Without our conciousness there can be no past or future, only a continuous present so thin, a moment so fleeting, as to be non-existent, a concept or an illusion.
We're told that the 'arrow of time' can only flow forward yet space, which is supposed to be part of spacetime, has no preferred orientation. This view is supported in The Nature of the Physical World by Sir Arthur Eddington 1928. Our concious reasoning informs us that a reversal of the arrow of time would render our universe a place of chaos. Yet it appears that the laws of physics would in fact allow the universe to run forwards or backwards. A physicist will tell you that the arrow of time does not of necessity have to run forward at all.

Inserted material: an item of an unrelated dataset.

Relaxed structures: BaPtAl6

One point defect at a time was put into BaPtAl6: Al vacancy (5-fold site); Al-on-Pt antisite; Pt interstitial. The perfect cell has 32 atoms. Its lattice was held, and the atoms relaxed.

So the case for 'time' becomes less and less convincing. If there is no case for time, then distance in space also comes into question. Perhaps then our universe has neither time nor size. Our senses and our awareness deceive us to enable us to function at all! Time may have a purely mathematical value as on an axis of a graph but no real physical existence. Space is measured in terms of distance which implies an element of time, upon there is now some doubt. "Reality is a process that requires our conciousness" (Lanza). Space and time are simply the way our mind tries to put everything together. Einstein said that reality is a 'persistent illusion'. Our brain is probably giving us the illusion of this world of which we believe we are aware.
So, no space and no time! Both are illusions. But does it really matter? The illusion itself, what we call our 'existence', does seem to have a value of its own. I tend to the view expressed by one of my professors at university - tomorrow we die, so eat, drink and be merry and bring on the dancing girls!